This homework assignment is due May 12th 2017 before class. Please email a *.Rmd file and a compiled output, preferably HTML to Christian Adam. Make sure that the text explains your code and plots; the explanation you give is equally important, if not more so. Use R for the tasks below. Plot using ggplot2. Make use of the tidyverse wherever you can, in particular use piping (%>%) and the dplyr functions filter(), mutate(), arrange(), select() and summarise(). Keep your descriptions and answers as short and concise as possible, without reverting to bullet points. Plots will be scored based on how sensible, clear and aesthetically pleasing they are.

Submit your results in a zipped archive with name BDA+CM_HW1_YOURLASTNAME.zip. Use the same naming scheme fro the *.Rmd and *.html files. All other files should start with BDA+CM_HW1_YOURLASTNAME_ as well.

There are four exercises below. You need to complete three of them. If you complete four, you get the points for your three best exercises. All three exercises, no matter which ones you choose, contribute in equal parts to the final score.

Exercise 1: tidying up the in-class enquete

For this exercise, you will need the files 01_merged_enquetes.csv and 01_participant_info.rds, which find on in our GitHub repository in folder data. 01_merged_enquetes.csv is a concatenation of the csv files everyone filled out with an extra column ID which uniquely identifies the file each row came from. To retain anonymity, usernames that matched a participant’s actual name were replaced by their MD5 hash. participant_info.rds contains the gender and the message body (sans name) of each csv file sent in along with the file identifier.

Read 01_merged_enquetes.csv into a data frame, using readr::read_csv(). Make sure you understand what happens with strings and factors when you do this and check whether this is what you want later on.
When dealing with data, we need to be as sure as possible that it has the structure we assume, and for large data sets, this cannot be done by manually inspecting each row of the data. So we will have to check for data integrity.

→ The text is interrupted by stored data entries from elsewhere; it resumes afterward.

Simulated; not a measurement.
{"formula": "SrCa3Te4", "space_group": "Cmmm", "property": "point defect", "of": {"defect": "La on Ca's site", "site": ["Ca", "4f", 0.25, 0.25, 0.5]}, "method": {"name": "r²SCAN+rVV10 supercell at one k-point, searched from several starting structures in PBEsol, corrected for its size, and set against HSE06's band edges", "program": "VASP 6.6.1, with our DFT code for the band edges and the permittivity, and pydefect 0.10.1 for the correction"}, "notes": ["Only the nearest neighbours are listed, so longer bonds may be left out.", "The remaining notes are on the crystal's structure and ground state.", "The gap in r²SCAN+rVV10 is typically 20 to 30% too narrow, by our tests.", "With spin–orbit coupling a gap in r²SCAN+rVV10 is usually too narrow, so it needn't be nearer the real one than the gap without."], "caution": "Some of these results are doubtful; see the notes after them.", "structure": {"cell": {"a": 9.095, "b": 12.858, "c": 4.545}, "sites": [["Sr", "2a", 0, 0, 0], ["Ca", "2b", 0.5, 0, 0], ["Ca", "4f", 0.25, 0.25, 0.5], ["Te", "4h", 0.2586, 0, 0.5], ["Te", "4i", 0, 0.2543, 0]], "relaxed_in": "r²SCAN+rVV10", "starting_structure": "a calculated one from the Alexandria database"}, "values": {"host_band_gap_eV": 2.31, "stable_charges": [1, 0], "transition_levels": [{"charges": "+1/0", "above_valence_band_eV": null, "below_conduction_band_eV": null}], "formation_energy_with_fermi_level_at_valence_band_top_eV": {"+1": -1.64, "0": null}, "formation_energy_with_fermi_level_in_mid_gap_eV": -0.49, "growth_for_these_energies": {"favours_the_defect": "most", "chemical_potentials_from_elements_at_0_K_eV": {"La": 0.0, "Ca": -0.17}, "in_equilibrium_with": ["the phases into which the crystal would decompose, in its place", "solid CaTe from the Materials Project", "solid LaTe from the Materials Project"]}, "unpaired_electrons": {"+1": 0, "0": 1}}, "ground_state": {"method": "r²SCAN+rVV10", "program": "our DFT code", "energy_above_hull_meV_per_atom": 9, "magnetic_order": "none"}, "notes_on_the_results": {"notes": ["Charges from +1 to −1 were calculated, in a supercell of 48 atoms whose images lie 12.0 Å apart. There, at one mean-value k-point, away from Γ, VASP relaxed ten defect structures with PBEsol, and then, with r²SCAN+rVV10, the best at each charge that the defect held. A relaxation stops, often at its first step in the second functional, once it is predicted to gain under 4 meV more in the first or 8 meV in the second, and that gain is counted. One that runs out of steps may have up to 50 meV left. The size correction (after Kumagai and Oba) uses a static permittivity of 11.2. Of two sites it is on the one that is lowest at a charge of +1, by 0.04 eV in PBEsol. Its other charges were started only there, and on another site its levels may differ.", "Aligned by the mean electrostatic potential, HSE06's valence-band top lies 0.24 eV below r²SCAN+rVV10's, and its conduction-band bottom 0.16 eV above r²SCAN+rVV10's, whose gap is 1.91 eV with the supercell's settings. These values leave out spin–orbit coupling, which narrows the ground state's gap by 0.27 eV. Unless it is said below, a deep level stays put while those edges move, so its depth changes by that edge's shift.", "At a charge of 0 the electron has a wide orbital made of the band's own states, so that electron's energy is counted from the conduction-band bottom, and moves with it from r²SCAN to HSE06.", "At a charge of +1, it has 6 Te at 3.21 Å, where Ca had 6 Te at 3.22 Å. At a charge of 0, with one unpaired electron and 33% of the atoms' spin on one La, it has 6 Te at 3.22 Å, where Ca had 6 Te at 3.22 Å.", "These energies put the crystal 9 meV per atom above its competing phases of other formulas, which is within the functional's error, so it is taken as level with them, which narrows the chemical potentials' range or fixes them.", "Where La has a partly filled d or f shell, its levels are less sure, since r²SCAN misplaces such a shell. At a charge of −1 the extra electrons spread widely from each of the search's usual starting structures that settled in PBEsol, whose conduction band lies too low. So three distorted starting structures were relaxed again at a k-point where that band lies 0.60 eV higher. None gave a settled structure with those electrons localised in the gap. A DX centre isn't ruled out.", "At a charge of 0 the electron settles on La, whose empty 4f levels r²SCAN puts too low, so that charge's energy and levels aren't settled.", "These numbers aren't settled, and are only for information. With the Fermi level at the valence-band top, the formation energy came out at 0.56 eV at a charge of 0. Counted from the valence-band top, the runs put the level (+1/0) at 2.20 eV.", "With the Fermi level at the valence-band top, the formation energy is 3.06 eV at a charge of −1. By these runs that charge is never stable, and in a larger cell the defect may not keep it.", "With the Fermi level less than 1.64 eV above the valence-band top its energy is below zero, so it would form until it had pushed the Fermi level back."], "on_the_method": {"known_error": "Twenty donors' levels were 0.15 eV from measured ones on average, but the seven deeper than 0.1 eV were 0.4 off and the worst 1.4; formation energies were 0.5 eV off for Schottky and Frenkel pairs, nearly all in halides, and a like calculation of neutral oxygen vacancies was 0.8 eV off."}}, "run_times": {"this_property": ["Our DFT code, r²SCAN single point, 2 runs (8 atoms): 9 s (32 k-points) and 18 s (128 k-points) on 4 vCPUs (AMD EPYC).", "Our DFT code, r²SCAN single point with band energies, 2 runs (8 atoms, 32 k-points): 10 s (bands at 15 k-points) and 16 s (bands at 63 k-points) on 4 vCPUs (AMD EPYC).", "Our DFT code, HSE06 single point with band energies (8 atoms, 45 k-points, bands at 1 k-point): 47 s on 16 vCPUs (Intel Xeon).", "Our DFT code, r²SCAN single point with band energies (8 atoms, 105 k-points, bands at 4 k-points): 10 s on 4 vCPUs (Intel Xeon).", "Our DFT code, r²SCAN DFPT Γ-point phonons, permittivity and Born charges with their ground state (8 atoms, 54 k-points, further k-points of its own for the field's response): 1.9 min on 16 vCPUs (Intel Xeon).", "pydefect, finite-size charge corrections, 10 runs: 2 to 3 s each on 4 vCPUs, summing to 21 s.", "Its runs, timed or not, include those on the perfect crystal, and any on an element, but not those behind its hull of competing phases."]}}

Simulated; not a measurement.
{"formula": "LaCo2GaN", "space_group": "Cmcm", "property": "relaxed structure and formation energy", "method": {"name": "r²SCAN", "program": "dft", "known_error": "On magnetic metals in our tests, it missed measured formation enthalpies by 0.08 eV per atom and volumes by 2% on average. Its competing phases and elements may have used any of our builds. Put on one zero, their energies agreed within 0.13 meV per atom in nine of ten, but about one magnetic run in fifty ended in another state."}, "notes": ["A learned potential took the relaxation's first steps, and DFT finished it. No distortion of lower symmetry was looked for, except any that an order of spins or orbitals brings, so the crystal may be unstable against one.", "The hull is built from a list of measured and predicted phases of these elements, in the same method. Most of those were relaxed by a learned potential and then loosely by DFT, which in a few left the potential's cell as it was.", "In our tests the cohesive energies of 22 transition metals missed by 0.4 eV per atom on average, and a compound carries its elements' errors in proportion.", "The states at the Fermi level are averaged over about 0.1 eV.", "Our list of phases has no other structure of this formula, so none was compared.", "r²SCAN can give a metal moments that are too large, or that the real one lacks, and can choose the wrong order.", "r²SCAN puts the magnetic metals Cr, Fe and Co too low in energy beside many of their compounds, so this crystal's energy above the hull may be too high."], "caution": "Some of these results are doubtful; see the notes after them.", "values": {"formation_energy_eV_per_atom": -0.571, "energy_above_hull_meV_per_atom": 137, "cohesive_energy_eV_per_atom": 4.77, "band_gap_eV": 0.0, "states_at_fermi_level_per_eV_per_atom": 0.42, "unenhanced_sommerfeld_coefficient_mJ_per_K2_per_mol_of_atoms": 0.98, "density_g_per_cm3": 7.57, "volume_Å3_per_atom": 14.94, "magnetic_order": "antiferromagnetic", "kind_of_order_is_decided_in_this_method": true, "net_moment_μB_per_formula_unit": 0.0, "dimensions_of_bonding": 3, "is_polar": false, "nearest_neighbours_Å": {"Co–N": 1.81, "Co–Ga": 2.46, "La–N": 2.68}, "neighbours": {"La": "4 N at 2.68 Å, 3 Ga (1 at 3.11 and 2 at 3.12 Å), 10 Co (4 at 3.12, 4 at 3.34 and 2 at 3.42 Å) and 2 La at 3.65 Å", "Co": "1 N at 1.81 Å, 3 Ga (2 at 2.46 and 1 at 2.50 Å), 1 Co at 2.59 Å and 5 La (2 at 3.12, 2 at 3.34 and 1 at 3.42 Å) [2 more Co at 2.94 Å]", "Ga": "6 Co (4 at 2.46 and 2 at 2.50 Å) and 3 La (1 at 3.11 and 2 at 3.12 Å)", "N": "2 Co at 1.81 Å (180° apart) and 4 La at 2.68 Å [NCo₂La₄ octahedron, angles 86 to 94°]"}, "shortest_distances_of_other_pairs_Å": {"Ga–Ga": 3.92}, "lowest_mixture_of_other_formulas": [{"formula": "LaGaN", "space_group": "R-3m", "share_of_atoms": 0.6, "formation_energy_eV_per_atom": -1.18, "structure_is_by_analogy": true}, {"formula": "Co", "share_of_atoms": 0.4}], "energy_above_that_mixture_meV_per_atom": 137}, "structure": {"cell": {"a": 3.916, "b": 11.087, "c": 6.882}, "sites": [["La", "4c", 0, 0.4445, 0.25], ["Co", "8f", 0, 0.1587, 0.0616], ["Ga", "4c", 0, 0.7249, 0.25], ["N", "4a", 0, 0, 0]], "relaxed_in": "r²SCAN", "before_relaxation": {"source": "a calculated one from the Alexandria database", "space_group": "Cmcm", "cell": {"a": 3.923, "b": 10.977, "c": 6.921}, "sites": [["La", "4c", 0, 0.4457, 0.25], ["Co", "8f", 0, 0.1567, 0.0581], ["Ga", "4c", 0, 0.7251, 0.25], ["N", "4a", 0, 0, 0]]}}, "notes_on_the_results": {"notes": ["Through its 4 N, La shares edges with 4 La, and corners with 4 La (La–N–La 180°). That count leaves out Co and Ga.", "The formation energy is relative to double hcp La, ferromagnetic fcc Co (lower in r²SCAN than its usual form), α-Ga and N₂ molecules.", "In its magnetic order, a distortion strains the crystal by up to 0.2% and shifts atoms by up to 0.02 Å, which is averaged out in the structure that is given."]}, "run_times": {"relaxation_and_ground_state": ["The learned potential PET-OMat, first guess at the structure, which DFT may not use (10 atoms): 7 s on 4 vCPUs (Intel Xeon).", "r²SCAN single point, 6 runs (10 atoms): from 12 s (300 k-points, light settings) to 40 s (300 k-points, spin-polarised, light settings) on 4 vCPUs (AMD EPYC), summing to 2.4 min.", "r²SCAN single point, 13 runs (spin-polarised): from 11 s (20 atoms, 150 k-points, light settings) to 34 s (20 atoms, 300 k-points) on 16 vCPUs (AMD EPYC), summing to 3.8 min.", "r²SCAN relaxation, 6 runs: from 11 s (10 atoms, 300 k-points, 6 steps) to 44 s (20 atoms, 150 k-points, spin-polarised, 7 steps) on 16 vCPUs (AMD EPYC), summing to 2.8 min.", "r²SCAN single point with band energies (20 atoms, 300 k-points, bands at 224 k-points, spin-polarised): 78 s on 16 vCPUs (AMD EPYC).", "Together these used 2.3 vCPU-hours."]}}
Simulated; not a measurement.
{"fragment": "SiClF2", "formula": "SiClF2", "face": "CoSi₂(111)", "about": "Part of a network of reactions for the thermal atomic layer deposition of CoSi2 on itself. The slab was cut from the crystal at rev-vdW-DF2's lattice (a = 5.349 Å), and is 10.7 Å thick, with its lowest 50% of atoms held and Si outermost. In rev-vdW-DF2 it had the lowest surface energy of 18 endings of 9 low-index faces that aren't polar, each in its smallest cell, at chemical potentials midway between those of the film's equilibria with its two neighbouring solids. In rev-vdW-DF2's tests of this slab with Cl, CO and an adatom, a finer k-mesh than the energies' moved an energy of adsorption by up to 0.02 eV (1.6%), a wider cell (where the site was the same) by 0.01 eV (1.2%), and more held layers by 0.09 eV (7.5%), where the percentages are of those energies' mean size.", "method": "Plane-wave PAW DFT. rev-vdW-DF2 made the structures and vibrations, from starts that learned potentials proposed, and r²SCAN+rVV10, optB88-vdW and RPBE are single points on those structures. optB88-vdW is close kin to rev-vdW-DF2, so their agreement shows little, and RPBE has no dispersion, so it binds large fragments too weakly. A star marks what is adsorbed. Each fragment is alone in its cell on a clean face, where a film that grows is crowded and rough. Energies are electronic, with no zero-point energy unless they say so. The slab is Co36Si72, with its lowest 54 atoms held, in a cell of 1.12 nm² by 27.5 Å, with a dipole correction. Its k-mesh is 2×2 shifted for structures and 3×3 shifted for energies, which are extrapolated from a Gaussian smearing of 0.2 eV. Each energy had a search for lower electronic states. rev-vdW-DF2's also tested for a magnet, and the other methods have spin only where it found one. Free molecules and solids were relaxed in rev-vdW-DF2 too, in cells and meshes of their own, and each method has one cutoff for them and the slab. Atoms count as bonded within 1.22 times the sum of their covalent radii plus 0.1 Å, and hollows of different stacking aren't told apart.", "search": "The learned potential PET-MAD relaxed 112 starts, which were made by docking it at random sites. It then tried 64 changes to the lowest. Another learned potential relaxed 144 more starts. DFT relaxed 4 of the proposed structures.", "known_errors": ["Against 9 binding energies of H, O and small molecules on Ru, Rh and Ir, derived from measurements, the mean absolute error was 0.33 eV (29% of the mean size) in rev-vdW-DF2, 0.49 (43%) in r²SCAN+rVV10, 0.33 (29%) in optB88-vdW and 0.29 (25%) in RPBE. In rev-vdW-DF2, all of them were too strong. RPBE's error is mostly that of NH₃ and two alkanes, which it binds too weakly or not at all. In rev-vdW-DF2, 7 differences between them of over 0.2 eV (0.61 on average) were 25% off, and 100% had the right sign. So rev-vdW-DF2 missed our pass mark (0.2 eV and 25%, with differences under 50% off and 85% right in sign). Trends between faces are barely tested. No measured case had a halogen, a precursor or a large ligand, or was on Mo or a compound.", "A random 75 early fragments were searched again, about three times as hard and from another seed. In rev-vdW-DF2 that found a state over 0.1 eV lower (3% of a mean formation energy) in 6 of them, by at most 0.8 eV. The larger ones among them had had about 50 to 65 starts on PET-MAD, where later ones have 112."], "first_starts_that_became_something_else_on_PET-MAD": {"SiF2* + Cl*": 1, "SiF* + Cl* + F*": 1, "SiClF* + F*": 1}, "formation_energy_eV": {"reaction": "2 HF(g) + SiH4(g) + HCl(g) → SiClF2* + 3.5 H2(g)", "rev-vdW-DF2": -4.29, "r²SCAN+rVV10": -4.64, "optB88-vdW": -4.41, "RPBE": -3.33, "range": "1.31 eV, 31% of their mean size (0.35 eV without RPBE)", "signs": "agree"}, "in_rev-vdW-DF2": {"bonded": "Si to 1 Co and 1 Si", "bonds_to_the_slab_Å": {"Si2–Co(s)": [2.29], "Si2–Si(s)": [2.9]}, "own_bonds_Å": {"F1–Si2": 1.62, "Si2–F3": 1.62, "Si2–Cl4": 2.09}, "bader_charge_e": -0.17, "bader_charges_e": {"F1": -0.86, "Si2": 2.29, "F3": -0.86, "Cl4": -0.74}, "work_function_eV": {"clean": 5.15, "with_it": 5.75}, "d_band_centre_of_the_bonded_atoms_when_clean_eV": -1.26, "largest_move_of_a_slab_atom_Å": 0.25, "wavenumbers_cm-1": "32 55 55 120 169 170 224 269 363 494 784 835", "poses_and_their_eV_above_it_on_the_structures_mesh": [["Si to 1 Co and 1 Si", 0.0], ["Si to 1 Si", 0.43]], "structure_Å": "F1 0.00 0.00 2.51; Si2 1.29 -0.71 1.86; F3 1.27 -2.19 2.51; Cl4 2.88 0.21 2.85; Co(s) 1.33 -0.70 -0.43; Si(s) -0.62 -1.82 -0.02"}, "run_times": ["a search for a fragment's poses with the learned potential PET-MAD (112 atoms): 899 s on 16 vCPUs (Intel Xeon).", "relaxations with a learned potential, and not DFT (112 atoms): 18 s on one shared H100.", "rev-vdW-DF2 relaxation of a slab, 5 runs (108 to 112 atoms): 32 to 129 s each on 16 vCPUs (AMD EPYC).", "rev-vdW-DF2 single point on a slab, with a search for lower electronic states, 3 runs (108 to 112 atoms): 19 to 419 s each on 16 vCPUs (AMD EPYC, Intel Xeon).", "r²SCAN+rVV10 single point on a slab, with a search for lower electronic states, 2 runs (108 to 112 atoms): 115 to 523 s each on 16 vCPUs (AMD EPYC, Intel Xeon).", "optB88-vdW single point on a slab, with a search for lower electronic states, 2 runs (108 to 112 atoms): 45 to 58 s each on 16 vCPUs (AMD EPYC).", "RPBE single point on a slab, with a search for lower electronic states, 2 runs (108 to 112 atoms): 34 to 159 s each on 16 vCPUs (AMD EPYC, Intel Xeon).", "rev-vdW-DF2 force constants of an adsorbate by finite differences in the DFT code (112 atoms): 591 s on 16 vCPUs (AMD EPYC)."]}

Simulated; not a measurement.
{"formula": "Mg8Pd2Zn", "space_group": "C2/m", "property": "relaxed structure and formation energy", "method": {"name": "r²SCAN", "program": "dft", "known_error": "On alloys and other crystals with few anions or none in our tests, it missed measured formation enthalpies by 0.05 eV per atom and volumes by 1.5% on average. Its competing phases and elements may have used any of our builds. Put on one zero, their energies agreed within 0.13 meV per atom in nine of ten, but about one magnetic run in fifty ended in another state."}, "notes": ["A learned potential took the relaxation's first steps, and DFT finished it. No distortion of lower symmetry was looked for, except any that an order of spins or orbitals brings, so the crystal may be unstable against one.", "The hull is built from a list of measured and predicted phases of these elements, in the same method. Most of those were relaxed by a learned potential and then loosely by DFT, which in a few left the potential's cell as it was.", "In our tests the cohesive energies of 22 transition metals missed by 0.4 eV per atom on average, and a compound carries its elements' errors in proportion.", "The states at the Fermi level are averaged over about 0.1 eV.", "A label such as Mg1 counts that element's sites, in the structure's order.", "The formation energy is relative to hcp Mg, fcc Pd (ferromagnetic in r²SCAN, unlike the real metal; the moments lower that metal by about 10 meV per Pd atom) and hcp Zn.", "Our list of phases has no other structure of this formula, so none was compared."], "values": {"formation_energy_eV_per_atom": -0.307, "energy_above_hull_meV_per_atom": 30, "cohesive_energy_eV_per_atom": 2.43, "band_gap_eV": 0.0, "states_at_fermi_level_per_eV_per_atom": 0.31, "unenhanced_sommerfeld_coefficient_mJ_per_K2_per_mol_of_atoms": 0.72, "density_g_per_cm3": 3.75, "volume_Å3_per_atom": 19.04, "magnetic_order": "none", "dimensions_of_bonding": 3, "is_polar": false, "nearest_neighbours_Å": {"Mg–Pd": 2.69, "Mg–Zn": 2.78}, "neighbours": {"Mg1": "2 Pd at 2.71 Å, 1 Zn at 2.78 Å and 6 Mg (1 at 2.97, 1 at 2.99 and 4 at 3.00 Å)", "Mg2": "3 Pd (1 at 2.69 and 2 at 2.91 Å), 1 Zn at 2.79 Å and 8 Mg at 2.95 to 3.18 Å [distorted cuboctahedron]", "Mg3": "3 Pd (1 at 2.71 and 2 at 2.94 Å) and 8 Mg at 2.95 to 3.26 Å", "Mg4": "1 Pd at 2.69 Å, 2 Zn at 2.90 Å and 7 Mg at 3.00 to 3.26 Å", "Pd": "9 Mg at 2.69 to 2.94 Å", "Zn": "8 Mg (2 at 2.78, 2 at 2.79 and 4 at 2.90 Å) [distorted cube]"}, "lowest_mixture_of_other_formulas": [{"formula": "Mg4PdZn", "space_group": "I422", "share_of_atoms": 0.545, "formation_energy_eV_per_atom": -0.331, "structure_is_from": "Alexandria"}, {"formula": "Mg26Pd7", "space_group": "Fm-3", "share_of_atoms": 0.429, "formation_energy_eV_per_atom": -0.366, "structure_is_by_analogy": true}, {"formula": "Mg", "share_of_atoms": 0.026}], "energy_above_that_mixture_meV_per_atom": 30}, "structure": {"cell": {"a": 15.147, "b": 4.535, "c": 6.609, "beta": 112.72}, "sites": [["Mg", "4i", 0.11, 0, 0.4474], ["Mg", "4i", 0.1702, 0, 0.9313], ["Mg", "4i", 0.3173, 0, 0.7419], ["Mg", "4i", 0.4749, 0, 0.2457], ["Pd", "4i", 0.3144, 0, 0.3291], ["Zn", "2a", 0, 0, 0]], "relaxed_in": "r²SCAN", "before_relaxation": {"source": "a calculated one from the Alexandria database", "space_group": "C2/m", "cell": {"a": 15.265, "b": 4.54, "c": 6.754, "beta": 113.85}, "sites": [["Mg", "4i", 0.1086, 0, 0.4478], ["Mg", "4i", 0.1709, 0, 0.9294], ["Mg", "4i", 0.3171, 0, 0.7395], ["Mg", "4i", 0.4746, 0, 0.2486], ["Pd", "4i", 0.3151, 0, 0.3307], ["Zn", "2a", 0, 0, 0]]}}, "notes_on_the_results": {"notes": ["No moments survive from a start with parallel spins."]}, "run_times": {"relaxation_and_ground_state": ["The learned potential PET-MAD, first guess at the structure, which DFT may not use (11 atoms): 13 s on 4 vCPUs (AMD EPYC).", "r²SCAN single point, 2 runs (11 atoms): 10 s (160 k-points, light settings) and 12 s (48 k-points, spin-polarised) on 4 vCPUs (AMD EPYC).", "r²SCAN single point, 2 runs (11 atoms): 9 s (160 k-points, spin-polarised, light settings) and 11 s (432 k-points) on 16 vCPUs (AMD EPYC).", "r²SCAN relaxation, 2 runs (11 atoms): 8 s (200 k-points, 5 steps) and 18 s (432 k-points, 4 steps) on 16 vCPUs (AMD EPYC).", "r²SCAN single point with band energies (11 atoms, 243 k-points, bands at 282 k-points): 15 s on 16 vCPUs (AMD EPYC).", "Together these used 19 vCPU-minutes."]}}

This particular data set deviates from what we would expect in three or more ways - find at least two of them. (Hint: Functions that may be useful here are summary(), str(), length(), levels(), nrow() and unique(); when using RStudio, you might also find the function View() helpful.)
Load 01_participant_info.rds using function readRDS(). It would be nice to have the data from the two dataframes combined. Find a way to do that, s.t. each row is one filled out question with the columns (in the given order): ID, user.name, Gender, qtype, question, response, Message
nchar() returns the number of characters in a string. Add a column message_length to the data frame that contains the length of Message in characters.
Use this new column and one additional column from the data frame to make a first plot that shows their relationship. Describe what the plot suggests to you and how confident you are in that suggestion holding up.
Save the data frame in the RDS format under name BDA+CM_HW1_YOURLASTNAME_Ex1_enquete.rds and send the result along with your other files in a compressed archive.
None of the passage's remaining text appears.